• Task: In your answer, give each entry again exactly as it appears.

====

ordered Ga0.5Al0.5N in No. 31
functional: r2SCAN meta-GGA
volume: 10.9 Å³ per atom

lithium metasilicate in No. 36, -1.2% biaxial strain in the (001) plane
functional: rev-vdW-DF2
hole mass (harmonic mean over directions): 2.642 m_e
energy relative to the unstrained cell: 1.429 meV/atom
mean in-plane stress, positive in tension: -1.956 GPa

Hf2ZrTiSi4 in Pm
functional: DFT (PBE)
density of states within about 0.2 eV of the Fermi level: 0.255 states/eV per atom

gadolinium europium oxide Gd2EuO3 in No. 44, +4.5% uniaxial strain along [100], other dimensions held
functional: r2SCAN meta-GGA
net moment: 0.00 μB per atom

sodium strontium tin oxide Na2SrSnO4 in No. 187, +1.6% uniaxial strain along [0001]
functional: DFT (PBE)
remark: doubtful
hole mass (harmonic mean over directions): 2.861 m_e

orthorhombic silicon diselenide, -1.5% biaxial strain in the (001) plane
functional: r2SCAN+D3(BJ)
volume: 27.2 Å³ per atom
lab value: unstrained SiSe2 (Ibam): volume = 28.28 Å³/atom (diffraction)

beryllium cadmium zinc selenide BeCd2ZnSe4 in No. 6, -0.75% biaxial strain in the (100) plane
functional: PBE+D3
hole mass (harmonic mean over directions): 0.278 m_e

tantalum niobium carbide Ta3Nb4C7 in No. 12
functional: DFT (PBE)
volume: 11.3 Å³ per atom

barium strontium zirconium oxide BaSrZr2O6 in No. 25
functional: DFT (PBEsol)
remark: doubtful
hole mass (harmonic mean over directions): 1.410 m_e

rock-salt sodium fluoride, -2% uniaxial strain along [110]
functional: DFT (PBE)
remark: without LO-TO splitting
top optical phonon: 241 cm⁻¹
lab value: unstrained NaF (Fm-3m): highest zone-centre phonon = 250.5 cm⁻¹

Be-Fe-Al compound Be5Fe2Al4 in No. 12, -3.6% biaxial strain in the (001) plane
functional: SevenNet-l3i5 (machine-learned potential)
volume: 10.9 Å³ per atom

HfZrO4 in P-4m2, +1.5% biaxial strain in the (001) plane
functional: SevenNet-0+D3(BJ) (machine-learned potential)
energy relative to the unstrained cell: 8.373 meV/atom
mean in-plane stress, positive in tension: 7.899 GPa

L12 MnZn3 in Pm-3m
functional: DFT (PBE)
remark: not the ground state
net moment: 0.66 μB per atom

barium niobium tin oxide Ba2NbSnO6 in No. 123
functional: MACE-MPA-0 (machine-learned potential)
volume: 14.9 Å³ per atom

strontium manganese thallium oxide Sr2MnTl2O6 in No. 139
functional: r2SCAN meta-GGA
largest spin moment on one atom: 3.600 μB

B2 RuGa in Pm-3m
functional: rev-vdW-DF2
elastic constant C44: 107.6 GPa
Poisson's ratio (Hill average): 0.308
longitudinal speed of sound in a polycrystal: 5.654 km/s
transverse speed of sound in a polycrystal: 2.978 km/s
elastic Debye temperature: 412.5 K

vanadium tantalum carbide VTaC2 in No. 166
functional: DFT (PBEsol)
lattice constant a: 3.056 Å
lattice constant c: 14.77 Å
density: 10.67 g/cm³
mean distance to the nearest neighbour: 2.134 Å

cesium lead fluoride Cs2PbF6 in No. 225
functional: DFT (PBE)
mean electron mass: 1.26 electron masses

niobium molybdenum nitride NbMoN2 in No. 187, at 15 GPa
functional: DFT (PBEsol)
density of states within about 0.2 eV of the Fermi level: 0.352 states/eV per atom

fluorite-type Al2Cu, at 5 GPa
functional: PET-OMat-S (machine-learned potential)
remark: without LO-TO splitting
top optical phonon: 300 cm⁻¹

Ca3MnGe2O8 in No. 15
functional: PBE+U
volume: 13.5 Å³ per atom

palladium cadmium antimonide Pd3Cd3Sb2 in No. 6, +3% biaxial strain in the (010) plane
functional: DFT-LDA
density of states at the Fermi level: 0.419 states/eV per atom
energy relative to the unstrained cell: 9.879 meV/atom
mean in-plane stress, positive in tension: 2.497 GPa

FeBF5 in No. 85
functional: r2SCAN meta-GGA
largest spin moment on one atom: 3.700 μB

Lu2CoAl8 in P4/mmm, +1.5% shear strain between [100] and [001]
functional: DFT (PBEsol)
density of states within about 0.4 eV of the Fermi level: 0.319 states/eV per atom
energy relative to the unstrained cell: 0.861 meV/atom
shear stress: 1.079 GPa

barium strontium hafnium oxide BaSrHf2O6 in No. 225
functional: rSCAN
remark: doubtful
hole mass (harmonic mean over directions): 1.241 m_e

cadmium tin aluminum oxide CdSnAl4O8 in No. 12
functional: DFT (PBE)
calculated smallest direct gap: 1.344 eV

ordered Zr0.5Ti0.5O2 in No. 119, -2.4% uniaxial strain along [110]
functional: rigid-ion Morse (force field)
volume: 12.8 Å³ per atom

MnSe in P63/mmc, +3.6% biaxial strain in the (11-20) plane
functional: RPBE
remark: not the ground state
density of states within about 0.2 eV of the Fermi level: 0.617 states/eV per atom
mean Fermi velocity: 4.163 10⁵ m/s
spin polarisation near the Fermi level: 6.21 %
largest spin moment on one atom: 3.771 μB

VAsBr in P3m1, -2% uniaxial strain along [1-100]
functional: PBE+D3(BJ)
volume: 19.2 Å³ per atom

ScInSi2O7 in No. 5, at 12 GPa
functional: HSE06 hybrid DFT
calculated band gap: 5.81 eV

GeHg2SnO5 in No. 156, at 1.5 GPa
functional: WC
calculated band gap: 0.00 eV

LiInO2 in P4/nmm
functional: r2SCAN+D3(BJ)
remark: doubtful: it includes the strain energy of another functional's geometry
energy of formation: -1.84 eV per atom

====

• Your solution:
ordered Ga0.5Al0.5N in No. 31
functional: r2SCAN meta-GGA
volume: 10.9 Å³ per atom

lithium metasilicate in No. 36, -1.2% biaxial strain in the (001) plane
functional: rev-vdW-DF2
hole mass (harmonic mean over directions): 2.642 m_e
energy relative to the unstrained cell: 1.429 meV/atom
mean in-plane stress, positive in tension: -1.956 GPa

Hf2ZrTiSi4 in Pm
functional: DFT (PBE)
density of states within about 0.2 eV of the Fermi level: 0.255 states/eV per atom

gadolinium europium oxide Gd2EuO3 in No. 44, +4.5% uniaxial strain along [100], other dimensions held
functional: r2SCAN meta-GGA
net moment: 0.00 μB per atom

sodium strontium tin oxide Na2SrSnO4 in No. 187, +1.6% uniaxial strain along [0001]
functional: DFT (PBE)
remark: doubtful
hole mass (harmonic mean over directions): 2.861 m_e

orthorhombic silicon diselenide, -1.5% biaxial strain in the (001) plane
functional: r2SCAN+D3(BJ)
volume: 27.2 Å³ per atom
lab value: unstrained SiSe2 (Ibam): volume = 28.28 Å³/atom (diffraction)

beryllium cadmium zinc selenide BeCd2ZnSe4 in No. 6, -0.75% biaxial strain in the (100) plane
functional: PBE+D3
hole mass (harmonic mean over directions): 0.278 m_e

tantalum niobium carbide Ta3Nb4C7 in No. 12
functional: DFT (PBE)
volume: 11.3 Å³ per atom

barium strontium zirconium oxide BaSrZr2O6 in No. 25
functional: DFT (PBEsol)
remark: doubtful
hole mass (harmonic mean over directions): 1.410 m_e

rock-salt sodium fluoride, -2% uniaxial strain along [110]
functional: DFT (PBE)
remark: without LO-TO splitting
top optical phonon: 241 cm⁻¹
lab value: unstrained NaF (Fm-3m): highest zone-centre phonon = 250.5 cm⁻¹

Be-Fe-Al compound Be5Fe2Al4 in No. 12, -3.6% biaxial strain in the (001) plane
functional: SevenNet-l3i5 (machine-learned potential)
volume: 10.9 Å³ per atom

HfZrO4 in P-4m2, +1.5% biaxial strain in the (001) plane
functional: SevenNet-0+D3(BJ) (machine-learned potential)
energy relative to the unstrained cell: 8.373 meV/atom
mean in-plane stress, positive in tension: 7.899 GPa

L12 MnZn3 in Pm-3m
functional: DFT (PBE)
remark: not the ground state
net moment: 0.66 μB per atom

barium niobium tin oxide Ba2NbSnO6 in No. 123
functional: MACE-MPA-0 (machine-learned potential)
volume: 14.9 Å³ per atom

strontium manganese thallium oxide Sr2MnTl2O6 in No. 139
functional: r2SCAN meta-GGA
largest spin moment on one atom: 3.600 μB

B2 RuGa in Pm-3m
functional: rev-vdW-DF2
elastic constant C44: 107.6 GPa
Poisson's ratio (Hill average): 0.308
longitudinal speed of sound in a polycrystal: 5.654 km/s
transverse speed of sound in a polycrystal: 2.978 km/s
elastic Debye temperature: 412.5 K

vanadium tantalum carbide VTaC2 in No. 166
functional: DFT (PBEsol)
lattice constant a: 3.056 Å
lattice constant c: 14.77 Å
density: 10.67 g/cm³
mean distance to the nearest neighbour: 2.134 Å

cesium lead fluoride Cs2PbF6 in No. 225
functional: DFT (PBE)
mean electron mass: 1.26 electron masses

niobium molybdenum nitride NbMoN2 in No. 187, at 15 GPa
functional: DFT (PBEsol)
density of states within about 0.2 eV of the Fermi level: 0.352 states/eV per atom

fluorite-type Al2Cu, at 5 GPa
functional: PET-OMat-S (machine-learned potential)
remark: without LO-TO splitting
top optical phonon: 300 cm⁻¹

Ca3MnGe2O8 in No. 15
functional: PBE+U
volume: 13.5 Å³ per atom

palladium cadmium antimonide Pd3Cd3Sb2 in No. 6, +3% biaxial strain in the (010) plane
functional: DFT-LDA
density of states at the Fermi level: 0.419 states/eV per atom
energy relative to the unstrained cell: 9.879 meV/atom
mean in-plane stress, positive in tension: 2.497 GPa

FeBF5 in No. 85
functional: r2SCAN meta-GGA
largest spin moment on one atom: 3.700 μB

Lu2CoAl8 in P4/mmm, +1.5% shear strain between [100] and [001]
functional: DFT (PBEsol)
density of states within about 0.4 eV of the Fermi level: 0.319 states/eV per atom
energy relative to the unstrained cell: 0.861 meV/atom
shear stress: 1.079 GPa

barium strontium hafnium oxide BaSrHf2O6 in No. 225
functional: rSCAN
remark: doubtful
hole mass (harmonic mean over directions): 1.241 m_e

cadmium tin aluminum oxide CdSnAl4O8 in No. 12
functional: DFT (PBE)
calculated smallest direct gap: 1.344 eV

ordered Zr0.5Ti0.5O2 in No. 119, -2.4% uniaxial strain along [110]
functional: rigid-ion Morse (force field)
volume: 12.8 Å³ per atom

MnSe in P63/mmc, +3.6% biaxial strain in the (11-20) plane
functional: RPBE
remark: not the ground state
density of states within about 0.2 eV of the Fermi level: 0.617 states/eV per atom
mean Fermi velocity: 4.163 10⁵ m/s
spin polarisation near the Fermi level: 6.21 %
largest spin moment on one atom: 3.771 μB

VAsBr in P3m1, -2% uniaxial strain along [1-100]
functional: PBE+D3(BJ)
volume: 19.2 Å³ per atom

ScInSi2O7 in No. 5, at 12 GPa
functional: HSE06 hybrid DFT
calculated band gap: 5.81 eV

GeHg2SnO5 in No. 156, at 1.5 GPa
functional: WC
calculated band gap: 0.00 eV

LiInO2 in P4/nmm
functional: r2SCAN+D3(BJ)
remark: doubtful: it includes the strain energy of another functional's geometry
energy of formation: -1.84 eV per atom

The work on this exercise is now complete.